* **WHAT TO DO**:
According to the article on Continuous Integration, which CI server is open source and free to use?

* **STUDY TEXT**:

The testing balance for large integrations

Testing

Continuous Integration

The first step to delivering consistent and high-quality software is Continuous Integration (CI).
CI is all about ensuring your software is in a deployable state at all times.
That is, the code compiles and the quality of the code can be assumed to be of reasonably good quality.

Source control

CI starts with some shared repository, typically a source control system, such as Subversion (SVN) or Git. Source control systems make sure all code is kept in a single place.
It’s easy for developers to check out the source, make changes, and check in those changes. Other developers can then check out those changes.
In modern source control systems, such as Git, you can have multiple branches of the same software.
This allows you to work on different stages of the software without troubling, or even halting, other stages of the software.
For example, it is possible to have a development branch, a test branch, and a production branch. All new code gets committed on development; when it is tested and approved, it can move on to the test branch and, when your customer has given you approval, you can move it into development.

Another possibility is to have a single main branch and create a new (frozen) branch for every release. You could still apply bug fixes to release branches, but preferably not new features.

Don’t underestimate the value of source control.

It makes it possible for developers to work on the same project and even the same files without having to worry too much about overwriting others’ code or being overwritten by others.

Next to code, you should keep everything that’s necessary for your project in your repository. That includes requirements, test scripts, build scripts, configurations, database scripts, and so on.

Each check into this repository should be validated by your automated build server. As such, it’s important to keep check-ins small. If you write a new feature and change too many files at once, it becomes harder to find any bugs that arise.

CI server

Your builds are automated using some sort of CI server. Popular CI server software includes Jenkins (formerly Hudson), Team Foundation Server (TFS), CruiseControl, and Bamboo. Each CI server has its own pros and cons. TFS, for example, is the Microsoft CI server and works well with .NET (C#, VB.NET, and F#) and integrates with Visual Studio. The free version only has limited features for only small teams. Bamboo is the Atlassian CI server and, thus, works well with JIRA and BitBucket. Like TFS, Bamboo is not free. Jenkins is open source and free to use. It works well for Java, in which Jenkins itself was built, and works with plugins. There are a lot of other CI servers, all with their own pros and cons, but the thing they all have in common is that they automate software builds.

* **EXCERPTED DATA**:

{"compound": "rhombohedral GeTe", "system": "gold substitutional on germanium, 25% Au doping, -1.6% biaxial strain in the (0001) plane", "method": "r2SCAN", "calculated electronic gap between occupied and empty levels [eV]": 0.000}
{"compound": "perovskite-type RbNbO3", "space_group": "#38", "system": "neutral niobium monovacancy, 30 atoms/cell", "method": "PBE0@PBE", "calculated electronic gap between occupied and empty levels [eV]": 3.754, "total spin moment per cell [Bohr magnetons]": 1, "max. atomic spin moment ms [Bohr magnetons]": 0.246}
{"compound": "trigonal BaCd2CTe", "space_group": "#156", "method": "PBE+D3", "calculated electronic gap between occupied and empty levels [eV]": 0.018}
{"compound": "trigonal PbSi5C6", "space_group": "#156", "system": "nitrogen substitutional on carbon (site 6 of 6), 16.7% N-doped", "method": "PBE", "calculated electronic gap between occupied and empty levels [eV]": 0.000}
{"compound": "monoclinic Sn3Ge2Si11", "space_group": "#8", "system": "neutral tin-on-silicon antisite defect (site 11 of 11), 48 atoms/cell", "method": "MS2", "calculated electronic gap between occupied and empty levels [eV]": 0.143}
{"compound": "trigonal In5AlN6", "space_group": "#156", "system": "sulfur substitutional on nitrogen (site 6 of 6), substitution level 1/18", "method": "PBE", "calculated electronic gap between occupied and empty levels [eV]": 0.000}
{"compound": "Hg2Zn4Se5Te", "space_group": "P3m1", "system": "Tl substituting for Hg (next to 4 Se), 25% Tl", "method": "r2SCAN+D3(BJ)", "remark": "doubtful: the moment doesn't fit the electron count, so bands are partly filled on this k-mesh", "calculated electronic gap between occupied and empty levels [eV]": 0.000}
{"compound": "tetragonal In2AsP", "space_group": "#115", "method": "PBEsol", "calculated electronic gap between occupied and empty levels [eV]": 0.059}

* **WRITTEN RESPONSE**:
Jenkins is open source and free to use.